Regarding the poor showing of RITA finalists, I am less troubled by the unenthusiastic reviews of mediocre offerings than I am by some of the deserving authors who didn’t get a nomination. I can think of at least one novel published this past year that I was totally expecting to see on this list. So disappointing.
I find chocolate pandering even more irritating (and pervasive) than coffee pandering. It just makes me picture cathy going “Ack!” and that is NOT romantic.
There is good self-pub out there but sel-pub has also made it so there is a lot more not good stuff to wade through. You would think that awards like the RITA would help with that, but it does feel like this year that is not the case.
Well written review, thank you.
I’m completely agnostic about where my fiction comes from (self- vs traditionally-published) – if I don’t know anything about the author, I basically rely on description+sample. For me it is all about the prose. I am very cautious about first-person books because they are so chancy for me – so many have this quality of twee vanity in the main character, her delight in how fascinating her coffee obsession is or whatever. So I rely on the sample to let me know if this is something I can hang with.
I really liked this review, because I think that probably Tiffany Reisz’ prose is something that readers either really enjoy or really dislike. Not “good” or “bad”, just – you know, it must have a very defined fan base, and I am not in it.
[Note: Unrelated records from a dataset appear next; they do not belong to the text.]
formula & space group & theory & result \\
\hline
Tm₂Cu(SO₄)₂(TeO₃)₂ & P-1 & r2SCAN+U & electric field gradient (EFG) V_zz at copper nuclei -18.6 ×10²¹ V/m²; asymmetry parameter η of the Cu EFG tensor 0.50; magnitude of C_Q(Cu) 99.1 MHz; frequency of the uppermost Cu NQR line 51.5 MHz; electric field gradient (EFG) V_zz at tellurium nuclei -49.6 ×10²¹ V/m²; asymmetry parameter η of the Te EFG tensor 0.19 \\
Ga₆(BO₃)₅F₃ & P6₃/m & r2SCAN & electric field gradient (EFG) V_zz at gallium nuclei 2.23 ×10²¹ V/m²; asymmetry parameter η of the Ga EFG tensor 0.25; magnitude of C_Q(Ga) 9.23 MHz; frequency of the uppermost Ga NQR line 4.66 MHz; electric field gradient (EFG) V_zz at fluorine nuclei -8.16 ×10²¹ V/m²; asymmetry parameter η of the F EFG tensor 0.58 \\
Rb₂Pu₂TiS₆ & C2/m & r2SCAN+rVV10 & electric field gradient (EFG) V_zz at rubidium nuclei -6.01 ×10²¹ V/m²; asymmetry parameter η of the Rb EFG tensor 0.20; magnitude of C_Q(Rb) 19.4 MHz; frequency of the uppermost Rb NQR line 9.76 MHz; electric field gradient (EFG) V_zz at titanium nuclei 0.96 ×10²¹ V/m²; asymmetry parameter η of the Ti EFG tensor 0.69 \\
ZnPtF₅ & C2/c & r2SCAN & electric field gradient (EFG) V_zz at zinc nuclei 3.50 ×10²¹ V/m²; asymmetry parameter η of the Zn EFG tensor 0.36; magnitude of C_Q(Zn) 10.3 MHz; frequency of the uppermost Zn NQR line 3.02 MHz \\
ordered Zr₂.₅Ti₀.₅Zn₂ & P4/mmm & r2SCAN & electric field gradient (EFG) V_zz at titanium nuclei 3.15 ×10²¹ V/m²; asymmetry parameter η of the Ti EFG tensor 0.00; magnitude of C_Q(Ti) 18.8 MHz; frequency of the uppermost Ti NQR line 4.04 MHz \\
LaZrRh & P4/nmm & r2SCAN & electric field gradient (EFG) V_zz at lanthanum nuclei 4.46 ×10²¹ V/m²; asymmetry parameter η of the La EFG tensor 0.00; magnitude of C_Q(La) 22.2 MHz; frequency of the uppermost La NQR line 4.76 MHz; electric field gradient (EFG) V_zz at zirconium nuclei 6.11 ×10²¹ V/m²; asymmetry parameter η of the Zr EFG tensor 0.00 \\
Ba2Mg4Ge3Bi & P-4m2 & r2SCAN & electric field gradient (EFG) V_zz at barium nuclei 3.77 ×10²¹ V/m²; asymmetry parameter η of the Ba EFG tensor 0.42; magnitude of C_Q(Ba) 21.5 MHz; frequency of the uppermost Ba NQR line 11.1 MHz; electric field gradient (EFG) V_zz at bismuth nuclei -57.9 ×10²¹ V/m²; asymmetry parameter η of the Bi EFG tensor 0.00 \\
Sr3Y2O6 & I4/mmm & r2SCAN & electric field gradient (EFG) V_zz at yttrium nuclei 16.1 ×10²¹ V/m²; asymmetry parameter η of the Y EFG tensor 0.00 \\
Sc₂Ni₄Pd₂B & P4/mmm & r2SCAN & electric field gradient (EFG) V_zz at scandium nuclei 0.42 ×10²¹ V/m²; asymmetry parameter η of the Sc EFG tensor 0.00; magnitude of C_Q(Sc) 2.25 MHz; frequency of the uppermost Sc NQR line 0.482 MHz; electric field gradient (EFG) V_zz at palladium nuclei -9.35 ×10²¹ V/m²; asymmetry parameter η of the Pd EFG tensor 0.22 \\
SrGa4Te7 & Pmn21 & r2SCAN+rVV10 & electric field gradient (EFG) V_zz at strontium nuclei -3.55 ×10²¹ V/m²; asymmetry parameter η of the Sr EFG tensor 0.57; magnitude of C_Q(Sr) 26.2 MHz; frequency of the uppermost Sr NQR line 4.24 MHz \\
MgZn₂MoN₄ & I-42m & r2SCAN & electric field gradient (EFG) V_zz at nitrogen nuclei -1.70 ×10²¹ V/m²; asymmetry parameter η of the N EFG tensor 0.79; magnitude of C_Q(N) 0.838 MHz; frequency of the uppermost N NQR line 0.794 MHz \\
Y2Zn3Si & Pmm2 & r2SCAN & electric field gradient (EFG) V_zz at silicon nuclei -1.48 ×10²¹ V/m²; asymmetry parameter η of the Si EFG tensor 0.16 \\
Rb₂NiIO₆ & C2/m & r2SCAN & electric field gradient (EFG) V_zz at rubidium nuclei 3.50 ×10²¹ V/m²; asymmetry parameter η of the Rb EFG tensor 0.25; magnitude of C_Q(Rb) 11.3 MHz; frequency of the uppermost Rb NQR line 5.70 MHz; electric field gradient (EFG) V_zz at nickel nuclei -6.69 ×10²¹ V/m²; asymmetry parameter η of the Ni EFG tensor 0.29 \\
YbNiAl₂ & Cmcm & r2SCAN & electric field gradient (EFG) V_zz at nickel nuclei -1.73 ×10²¹ V/m²; asymmetry parameter η of the Ni EFG tensor 0.39; magnitude of C_Q(Ni) 6.77 MHz; frequency of the uppermost Ni NQR line 3.47 MHz; electric field gradient (EFG) V_zz at aluminum nuclei 2.24 ×10²¹ V/m²; asymmetry parameter η of the Al EFG tensor 0.19 \\
LuNi₄P₂ & P4₂/mnm & r2SCAN & electric field gradient (EFG) V_zz at lutetium nuclei -7.77 ×10²¹ V/m²; asymmetry parameter η of the Lu EFG tensor 0.52; magnitude of C_Q(Lu) 656 MHz; frequency of the uppermost Lu NQR line 137 MHz; electric field gradient (EFG) V_zz at nickel nuclei -1.55 ×10²¹ V/m²; asymmetry parameter η of the Ni EFG tensor 0.22 \\
PdAu₂Zn₇ & P3m1 & r2SCAN & electric field gradient (EFG) V_zz at palladium nuclei 3.82 ×10²¹ V/m²; asymmetry parameter η of the Pd EFG tensor 0.00; magnitude of C_Q(Pd) 61.0 MHz; frequency of the uppermost Pd NQR line 18.3 MHz \\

Hf2In5 (100) (P4/mbm), 5.1 Å thick / HSE06 / calculated energy gap 0.00 eV
Hf2S (11-20) (P-3m1), 5.1 Å thick / HISS+SOC / calculated energy gap 0.00 eV
Rb2ZrSb2 (Ibam) / HSE06 / calculated energy gap 0.83 eV
Ag2In3 (C2/m) / HISS / calculated energy gap 0.00 eV
Pd5Zn2Si (100) (Pbam), 13.4 Å thick / HSE12s / calculated energy gap 0.00 eV
Na5HCl4 (R-3m) / r2SCAN-L / calculated energy gap 4.36 eV
AgCu3, (110) slab, approx. thickness: 8 Å, orientation: {100} (parent cubic basis) / HSE03 / calculated energy gap 0.00 eV
SrFeCoSi2, (100) film, about 12 Å thick, with Ca for the outermost Sr / PBEsol / calculated energy gap 0.00 eV
Y2Se2Te (Immm) / HSE06 / calculated energy gap 2.22 eV
TiNbMo (11-20) (P3m1), 6.7 Å thick / HSE03+SOC / calculated energy gap 0.00 eV
Mg4CuGa (001) (C2/c), 9.5 Å thick / HSE06 / calculated energy gap 0.00 eV
Pt8Pd, (110) slab, ≈12-Å-thick layer, film plane {100} in the underlying cubic frame, outermost Pt exchanged for Ni / HSE12s / calculated energy gap 0.00 eV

Simulation summary

crystal  symmetry  case  theory  result
COY3  C2/m  spin-orbit: if heavy  r2SCAN with the coupling to phonons  Sommerfeld coefficient γ (r2SCAN, SOC-corrected where applicable) 6.01 mJ/(mol K²)
Cu2H12Li4NiPd  R-3m  -  DFT (r2SCAN)  E_form -0.20 eV/atom
BiF2Sr2  I4/mmm  -  r2SCAN+rVV10  mass density 5.99 g/cm³; decomposition energy ΔEd (compound minus competing phases) -9 meV atom⁻¹; cohesion energy 4.64 eV/atom; N(EF) 0.14 per eV per atom
HgIn2Se2  P-6m2  -  r2SCAN+rVV10  E_form -0.47 eV/atom
MoV  Fd-3m  -  DFT (r2SCAN)  shear modulus of elasticity 64 GPa; Young's modulus (Y) 176 GPa
AsK3La2S2  R-3m  -  DFT (r2SCAN)  magnetization M 0.00 Bohr magnetons per atom
K2Mg3Te4  Pm  -  r2SCAN+rVV10  mass density 3.57 g/cm³; decomposition energy ΔEd (compound minus competing phases) 6 meV atom⁻¹; cohesion energy 3.07 eV/atom
Ag2Br4Cl4Na4Pb  I4/mmm  -  r2SCAN+rVV10  mass density 4.29 g/cm³; cohesion energy 3.09 eV/atom
Al3BaO6Tl  P-43m  -  DFT (r2SCAN)  mass density 3.95 g/cm³; decomposition energy ΔEd (compound minus competing phases) 67 meV atom⁻¹; cohesion energy 5.80 eV/atom
Cu4SnZn  F-43m  -  DFT (r2SCAN)  r2SCAN full-QHA average linear CTE at room temperature 28.0 10⁻⁶/K; r²SCAN fraction of the positive part of CTE(300 K) compensated by modes with γi < 0 0.00 %
H3Rh  P4/nmm  -  DFT (r2SCAN)  volume per atom 7.3 Å³ per atom
Ce2Nb3S12Ta3  R32  temperature: 300, mass of: Nb, mass: 50.9  Boltzmann equation in r2SCAN, with Nb's mass set to 50.9  mean phonon Γ/ω at room temperature (r2SCAN BTE, atomic mass of one species altered) 0.40 %; wave-like tunneling fraction of the lattice thermal conductivity at room temperature from the Boltzmann transport equation in r2SCAN with the mass of one element altered 1.09 %; Γ_4ph/Γ_total of heat-carrying phonons at room temperature (r2SCAN, BTE, mass of one element changed) 3.8 %; phonon MFP at 50% κL accumulation at room temperature from the r2SCAN BTE with the atomic mass of one element modified 66.0 nm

I tried “The Siren” and felt like I was losing my mind. Did people really like this? How could people like it? I hated it by the bottom of the first page! But I’ve come to think that there is a certain type of very stylized prose that is specifically not something I can handle – the review’s note of “coffee pandering” is exactly what I mean. Some people clearly like that, “Aha, yes, the heroine can’t function unless she has coffee! How charming.”
But like you, I find that really… I don’t really even have words. It just confuses my brain. Am I supposed to take this as real, or even “real”? Because I too get that instant “so I am supposed to find this super cute, just totally adorable, and also not notice that this is the kind of thing author-stand-in Mary Sue fantasies do, yeah?” feeling. “The Siren” opens with a sequence involving the heroine wearing men’s pajamas with little ducks on them but being found extremely beautiful and sexy, which is a thing that I think literally only happens in a specific type of book?